> _WHAT YOU ARE ASKED TO DO_:
List all the lettered choices that the math problem on a twice differentiable function offers for h(2), giving each letter with its value or wording.

> _EXCERPT_:
____
Question

Let f be a twice differentiable function such that $f^{\prime \prime }\left(x\right)=-f\left(x\right)$ and $f^{\prime }\left(x\right)=g\left(x\right)$. If $h^{\prime }\left(x\right)={\left[f\left(x\right)\right]}^2+{\left[g\left(x\right)\right]}^2$, $h\left(1\right)=8andh\left(0\right)=2,$ then $h\left(2\right)$ is equal to

• A. $1$
• B. $2$
• C. $3$
• D. none of these

Answer 1

Answer: (D)

none of these

$h^{\prime }\left(x\right)={\left[f\left(x\right)\right]}^2+{\left[g\left(x\right)\right]}^2$

Differentiate with respect to $x$
$h^{\prime \prime }\left(x\right)=2f\left(x\right)f^{\prime }\left(x\right)+2g\left(x\right)g^{\prime }\left(x\right)$
$=2f\left(x\right)g\left(x\right)+2g\left(x\right)f^{\prime \prime }\left(x\right)$ $[\because f^{\prime }\left(x\right)=g\left(x\right)]$
$=2f\left(x\right)g\left(x\right)-2g\left(x\right)f\left(x\right)=0$ $[\because f^{\prime \prime }\left(x\right)=-f\left(x\right)]$
Thus $h^{\prime }\left(x\right)=k$, a constant, for all $xϵR$.

Hence $h\left(x\right)=kx+m$, so that from $h\left(0\right)=2$, we get $m=2$ and from $h\left(1\right)=8$, we get $k=6$.
Therefore, $h\left(2\right)=14$.
____
> _DATA LISTING_:
* Fe₃Si(110)/ZrCoBi(110) stack: ML-r2SCAN+rVV10 (remark: this method failed a lab check) work of separation 3.32 J/m²
* NdScO₃(001)/polar orthorhombic ZrO₂(100) stack: ML-r2SCAN+rVV10 (remark: this method failed a lab check) work of separation 2.87 J/m²
* CaO(100)/Ni₃S₂(101̄1) stack: ML-r2SCAN+rVV10 (remark: this method failed a lab check) work of separation 0.85 J/m²
* rhombohedral BaTiO₃(112̄0)/Zn₂SnO₄(010) [spinel (110)] stack: ML-r2SCAN+rVV10 (remark: this method failed a lab check) work of separation 1.88 J/m²
* Pm-3m SrMg(110) on Pbam Bi2Al4O9(001): ML-r2SCAN+rVV10 (remark: this method failed a lab check) work of separation 2.81 J/m²
* MgAu(100)/hexagonal CdSe(0001)B stack, coincidence cell 3: ML-r2SCAN+rVV10 (remark: this method failed a lab check) work of separation 1.28 J/m²
* Fm-3m Fe3Si(110) on Fm-3m Al(111): ML-r2SCAN+rVV10 (remark: this method failed a lab check) work of separation 3.38 J/m²
* Au(111)/Cu₃Ge(001) stack: ML-r2SCAN+rVV10 (remark: this method failed a lab check) work of separation 2.28 J/m²
* C2/m SrBi2O4(100) on Fd-3m Ge(100): ML-r2SCAN+rVV10 (remark: this method failed a lab check) work of separation 0.56 J/m²
* Cr(110)/Be₂C(111) stack: ML-r2SCAN+rVV10 (remark: this method failed a lab check) work of separation 1.96 J/m²
* IrGe(001)/cubic CuI(110) stack: ML-r2SCAN+rVV10 (remark: this method failed a lab check) work of separation 0.84 J/m²
* CaSe(100)/cubic ZrO₂(111) stack: ML-r2SCAN+rVV10 (remark: this method failed a lab check) work of separation 0.59 J/m²
* P63/mmc Cd(0001) on F-43m AlP(110): ML-r2SCAN+rVV10 (remark: this method failed a lab check) work of separation 0.71 J/m²
* Ba₂ZrO₄(001)/Zn₃P₂(001) stack: ML-r2SCAN+rVV10 (remark: this method failed a lab check) work of separation 0.93 J/m²
* NbC(100)/Ag₃AsS₄(010) stack: ML-r2SCAN+rVV10 (remark: this method failed a lab check) work of separation 0.98 J/m²
* Th₂N₂Te(101)/In₄Se₃(010) stack: ML-r2SCAN+rVV10 (remark: this method failed a lab check) work of separation 0.65 J/m²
____
> _COMPLETED EXERCISE_:
A. $1$
B. $2$
C. $3$
D. none of these